Water Supply Sector Sees Significant Surge in Costs
Among the various sectors, the water supply industry faced the sharpest rise, with the PPI surging by a staggering 9.0% year-on-year. This significant increase underscores the growing financial strain within the sector as it battles escalating costs.
Moderation in Mining Sector PPI Amidst Crude Petroleum Deceleration
In contrast, the mining sector experienced a moderation in its PPI inflation, which slowed to 2.2% year-on-year from June’s 4.6%. The deceleration was largely attributed to a slowdown in the extraction of crude petroleum, signaling a possible easing of cost pressures within this critical industry.
Manufacturing Sector Marginally Up, Led by Electronics
The manufacturing sector saw a marginal rise of 0.9% year-on-year, driven primarily by a 7.0% increase in costs associated with the manufacture of computer, electronic, and optical products. This uptick highlights the ongoing challenges faced by manufacturers as they navigate fluctuating costs in key areas of production.

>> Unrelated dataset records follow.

Relaxed crystal structures

TaMo2B2 (P4/mbm), relaxed in r2SCAN+rVV10:
{"group": "P4/mbm", "cell": {"a": 6.085, "c": 3.166}, "sites": [["Ta", "2a", 0, 0, 0], ["Mo", "4h", 0.1741, 0.6741, 0.5], ["B", "4g", 0.3892, 0.8892, 0]]}

Ta2MoAs (P4/nmm), relaxed in r2SCAN+rVV10:
{"group": "P4/nmm", "origin": 2, "cell": {"a": 3.311, "c": 12.348}, "sites": [["As", "2c", 0.25, 0.25, 0.0827], ["Ta", "2c", 0.25, 0.25, 0.8224], ["Mo", "2c", 0.25, 0.25, 0.3083], ["Ta", "2c", 0.25, 0.25, 0.5696]]}

Ta2MoBSb (Cmcm), relaxed in r2SCAN+rVV10:
{"group": "Cmcm", "cell": {"a": 3.302, "b": 31.879, "c": 3.304}, "sites": [["Sb", "4c", 0, 0.0518, 0.25], ["Ta", "4c", 0, 0.3905, 0.25], ["Mo", "4c", 0, 0.1497, 0.25], ["Ta", "4c", 0, 0.2858, 0.25], ["B", "4c", 0, 0.2161, 0.25]]}

Ta2MoBSb (Cmcm), relaxed in r2SCAN+rVV10:
{"group": "Cmcm", "cell": {"a": 3.315, "b": 31.069, "c": 3.223}, "sites": [["Sb", "4c", 0, 0.1995, 0.25], ["Ta", "4c", 0, 0.3594, 0.25], ["Mo", "4c", 0, 0.0948, 0.25], ["Ta", "4c", 0, 0.4589, 0.25], ["B", "4c", 0, 0.0167, 0.25]]}

Ta4WMo2As2 (I4/mmm), relaxed in r2SCAN+rVV10:
{"group": "I4/mmm", "cell": {"a": 3.286, "c": 27.983}, "sites": [["W", "2a", 0, 0, 0], ["Ta", "4e", 0, 0, 0.4431], ["Mo", "4e", 0, 0, 0.1127], ["Ta", "4e", 0, 0, 0.3301], ["As", "4e", 0, 0, 0.2128]]}

Ta2W3Mo2As2 (I4/mmm), relaxed in r2SCAN+rVV10:
{"group": "I4/mmm", "cell": {"a": 3.254, "c": 27.785}, "sites": [["W", "2a", 0, 0, 0], ["W", "4e", 0, 0, 0.444], ["Mo", "4e", 0, 0, 0.1102], ["Ta", "4e", 0, 0, 0.3307], ["As", "4e", 0, 0, 0.2123]]}

Ta2V2WMo2As2 (I4/mmm), relaxed in r2SCAN+rVV10:
{"group": "I4/mmm", "cell": {"a": 3.196, "c": 27.611}, "sites": [["W", "2a", 0, 0, 0], ["Ta", "4e", 0, 0, 0.4414], ["Mo", "4e", 0, 0, 0.1166], ["V", "4e", 0, 0, 0.3277], ["As", "4e", 0, 0, 0.2129]]}

Ta2MoBAs (Cmcm), relaxed in r2SCAN+rVV10:
{"group": "Cmcm", "cell": {"a": 3.307, "b": 27.139, "c": 3.252}, "sites": [["As", "4c", 0, 0.2097, 0.25], ["Ta", "4c", 0, 0.3349, 0.25], ["Mo", "4c", 0, 0.1073, 0.25], ["Ta", "4c", 0, 0.4526, 0.25], ["B", "4c", 0, 0.0192, 0.25]]}

TaNbMoBAs (Cmcm), relaxed in r2SCAN+rVV10:
{"group": "Cmcm", "cell": {"a": 3.315, "b": 26.97, "c": 3.258}, "sites": [["As", "4c", 0, 0.2109, 0.25], ["Nb", "4c", 0, 0.3331, 0.25], ["Mo", "4c", 0, 0.1079, 0.25], ["Ta", "4c", 0, 0.4523, 0.25], ["B", "4c", 0, 0.0193, 0.25]]}

Ta5Mo2As2 (I4/mmm), relaxed in r2SCAN+rVV10:
{"group": "I4/mmm", "cell": {"a": 3.3, "c": 28.218}, "sites": [["Ta", "2a", 0, 0, 0], ["Mo", "4e", 0, 0, 0.4432], ["Ta", "4e", 0, 0, 0.1098], ["Ta", "4e", 0, 0, 0.3281], ["As", "4e", 0, 0, 0.212]]}

Ta2MoBAs (Cmcm), relaxed in r2SCAN+rVV10:
{"group": "Cmcm", "cell": {"a": 3.285, "b": 11.001, "c": 8.084}, "sites": [["Ta", "8f", 0, 0.1308, 0.0602], ["Mo", "4c", 0, 0.4434, 0.25], ["As", "4c", 0, 0.7641, 0.25], ["B", "4b", 0, 0.5, 0]]}

Relaxed surfaces of CuGeAs2 (I-42d)

Miller indices refer to the conventional cell with roughly a = 5.7 Å, c = 11.1 Å. A slab's termination, or an adsorbate's site, needn't be the most stable one. Unless it was free, the lattice is the bulk crystal's, which may come from another functional.

A (110) slab with S added as an adsorbate (12 As, 6 Cu, 6 Ge and 1 S atoms), relaxed in RPBE with the first 12 atoms held:
25
Lattice="6.886 0 0 -2.1347 6.5467 0 0 0 24.3812" pbc="T T F"
As -1.031 5.992 5.734
As 3.831 2.496 5.831
Cu -1.072 3.696 6.328
Ge 3.283 0.284 6.515
Cu 2.423 2.985 7.702
Ge 4.738 6.448 7.905
As 0.056 2.41 7.953
As 2.455 5.408 8.044
As 3.385 2.324 9.857
Cu 1.304 6.452 9.87
Ge 5.735 3.24 9.976
As -0.988 5.744 10.024
As 2.417 5.683 11.817
Ge 2.327 3.191 11.932
As -0.02 2.298 12.035
Cu 4.686 6.434 11.991
As -1.01 5.14 13.604
Ge 1.147 6.359 13.834
As 3.456 2.318 14.028
Cu 5.88 2.772 14.276
Ge 6.53 0.003 14.91
Cu 1.836 3.235 15.481
As 2.309 5.592 15.849
S -0.218 3.139 16.471
As 1.001 1.237 16.596

A (110) slab with S added as an adsorbate (12 As, 6 Cu, 6 Ge and 1 S atoms), relaxed in RPBE with the first 12 atoms held:
25
Lattice="6.886 0 0 -2.1347 6.5467 0 0 0 24.3812" pbc="T T F"
As -1.031 5.992 5.734
As 3.831 2.496 5.831
Cu -1.072 3.696 6.328
Ge 3.283 0.284 6.515
Cu 2.423 2.985 7.702
Ge 4.738 6.448 7.905
As 0.056 2.41 7.953
As 2.455 5.408 8.044
As 3.385 2.324 9.857
Cu 1.304 6.452 9.87
Ge 5.735 3.24 9.976
As -0.988 5.744 10.024
Ge 2.273 3.249 11.893
As 2.391 5.761 11.898
As -0.063 2.322 12.043
Cu 4.697 6.44 11.961
As 3.481 2.383 13.897
As -1.14 5.443 13.888
Ge 1.149 6.436 14.003
Cu 5.87 2.915 14.255
Ge 6.564 0.437 15.398
Cu 2.618 3.913 15.448
As 0.532 2.948 16.136
As 2.252 6.129 16.21
S 0.847 1.042 17.3

A (110) slab (12 As, 6 Cu and 6 Ge atoms), relaxed in RPBE with the first 12 atoms held:
24
Lattice="6.886 0 0 -2.1347 6.5467 0 0 0 24.3812" pbc="T T F"
As -1.031 5.992 5.734
As 3.831 2.496 5.831
Cu -1.072 3.696 6.328
Ge 3.283 0.284 6.515
Cu 2.423 2.985 7.702
Ge 4.738 6.448 7.905
As 0.056 2.41 7.953
As 2.455 5.408 8.044
As 3.385 2.324 9.857
Cu 1.304 6.452 9.87
Ge 5.735 3.24 9.976
As -0.988 5.744 10.024
Ge 2.294 3.239 11.908
As 2.454 5.744 11.857
As -0.059 2.327 12.028
Cu 4.748 6.452 12.01
As -0.99 5.416 13.843
As 3.5 2.412 13.931
Ge 1.297 6.451 13.977
Cu 5.865 2.991 14.178
Ge 6.727 0.289 15.375
Cu 2.366 3.693 15.556
As 0.377 2.504 16.055
As 2.41 5.991 16.148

Month-on-Month Deflation Signals Slight Easing in Cost Pressures
On a month-to-month basis, the PPI recorded a deflation of -0.2%, offering a slight reprieve from the ongoing cost pressures. Declines in the manufacturing PPI by -0.3% and in the electricity and gas supply by -0.8% contributed to this monthly deflation, indicating that some sectors are beginning to see a moderation in price increases.
“With the PPI inflation continues to be lower than CPI inflation, we believe the pressures to pass cost increases to customers are still under control. Nevertheless, the sustained rise in PPI suggests local producers are gradually facing increasing production costs, particularly affected by the elevated commodity prices,” says MIDF.